When the state banned dolphin fishing, then the fishermen switched to school fish. Today, fishermen, with the help of their high-tech equipment, cast their kilometers-long nets in front of schools of fish and stop them from passing through the Bosphorus. These fish have been migrating through the Bosphorus to be able to feed themselves for 8,000 years.
The fleets of fishermen caused the population of the fish in the Black Sea and the Marmara to decline. When the decreased fish population was inadequate to feed the tens of thousands of boats, illegal fishing started in every portion of the sea in the country. Scores of marine species were massacred. For each kilogram of fish caught, 10 kilograms of fish were thorn away. Seed fish were caught without even being able to breed once.
Each year, 700,000 tons of anchovies are caught and two thirds of this goes to fish farms as feed. The fish farms which are supposed to be sustainable do not produce new fish; on the contrary, they have been transformed into expensive production units by causing overfishing of anchovies.
The “Lüfer” (bluefish) documentary being shown at the !f Istanbul Independent Films Festival pursues the rapidly vanishing bluefish in our waters while depicting the brutal and unmonitored fishing here; it throws our consumer habits back in our faces.
The camera goes to the Istanbul Sea Food Wholesale Market where all marine species are brought, including all those on the verge of extinction in the Marmara Sea. The ones that are prohibited for sale are also there. The auctioneers are tipped off before any controller arrives and takes measures. The fines are not a deterrent anyway.
The next stop in the documentary is the Kadıköy Fish Market on the Asian side of Istanbul. Shoppers in Istanbul do not care very much about the size of the bluefish. Most of the bluefish on sale at the counter are at illegal sizes.
A traditional fisherman, Emre, says that equipment banned in Japan is used in Turkey.
There used to be giant tuna fish passing through the Bosphorus that would hit the waterside mansions at night. Ottoman explorer Evliya Çelebi mentions the catching of swordfish on the Bosphorus in the 17th century. The swordfish which were caught in the thousands at one time have not stopped by Istanbul since the 1950s. The abundance of fish in Istanbul was reported to rival Marseilles and Venice in the 1500s. When schools of bluefish were passing through the Bosphorus, ship traffic would be halted.
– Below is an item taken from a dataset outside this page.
Calculated properties

When CuFe<sub>2</sub>Sc<sub>3</sub> (P4/mmm, #123) is calculated with PBEsol (remark: doubtful: the average over energy may be far from the value at the Fermi level itself, and can even change the other way), the near-Fermi-level density of states (DOS, window half-width ≈ 0.4 eV) is 1.057 states/eV per atom. When a neutral Ga-on-Si antisite in GaPtSi (P4/nmm, #129) (24-atom simulation cell, with respect to the elemental phases) is calculated with HSE06 (remark: doubtful: it includes the strain energy of another functional's geometry), the defect formation energy is -0.2 eV. We ran r2SCAN on Hf replacing Ti (site 4 of 5) in C<sub>2</sub>N<sub>4</sub>Ti<sub>5</sub>V (Cm, #8) (1 out of 15) and found that its near-Fermi-level density of states (DOS, window half-width ≈ 0.4 eV) is 0.364 states/eV per atom. We ran r2SCAN on a (0 1 0)-oriented Ag<sub>2</sub>BaS<sub>4</sub>V surface (I222, #23) (10.5 Å thick film) (remark: doubtful: it includes the strain energy of another functional's geometry) and found that its surface energy γ is 0.2 J/m^2. When AlAuScZn (F-43m, #216) is calculated with PET-MAD-S 1.6 (machine-learned potential), the K<sub>0</sub> is 97 GPa. We ran AM05 on the (010) surface of GaAl3P2Sb2 (Cm) (8.2 Å film) (remark: doubtful: it includes the strain energy of another functional's geometry) and found that its surface energy γ is 0.6 J/m^2. We ran r²SCAN+rVV10 on a (1 0 0)-oriented Au<sub>2</sub>CoZn<sub>5</sub> surface (I4/mmm, #139) (3.9 Å thick film) and found that its work function is 4.5 eV. We ran r2SCAN on B replacing N (site 6 of 7) in HfN<sub>7</sub>TiZr<sub>5</sub> (Cm, #8) (1 out of 21) and found that its lattice constant a is 5.574 Å, its length of lattice vector b is 3.219 Å, its cell parameter along the c axis is 18.44 Å, its average bond length at the dopant site (6 nearest neighbors) is 2.290 Å and its volumetric strain based on volume per atom is 1.003 %. We ran r²SCAN+SOC on a neutral Bi-on-Pd antisite (11-fold site) in Pd5BiAs (P4/mmm) (28-atom cell) and found that its near-Fermi-level density of states (DOS, window half-width ≈ 0.4 eV) is 0.498 states/eV per atom. When a film with its surfaces parallel to the (100) planes of Al<sub>3</sub>Ge<sub>2</sub>Sc<sub>2</sub> (about 10 Å thick, orientation given in the ordered crystal's axes, with magnesium in place of the outermost aluminum) is calculated with HSE06, the calculated VBM–CBM gap is 0.0 eV. We ran r2SCAN on Sb substituting for Ta in L12 TaCo3 (Pm-3m) (25% Sb) and found that its near-Fermi-level density of states (DOS, window half-width ≈ 0.4 eV) is 0.871 states/eV per atom. When a (1 0 0)-oriented Pb<sub>4</sub>Se<sub>2</sub>SnTe<sub>3</sub> surface (I4mm, #107) (4.4 Å thick film) is calculated with HSE06, the calculated VBM–CBM gap is 1.8 eV.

Well, now, Turkey has caught more than 50 percent of the bluefish in the world; it reached its peak with 32,000 tons in 1982. In 2002, it was 25,000 tons and in 2013, the bluefish catch was down to 5,000 tons. That’s because there are almost no bluefish left.
Unless its fishing is banned, bluefish will be consumed until they are extinct from the Mediterranean. Officials should watch Mert Gökalp’s “Lüfer” documentary.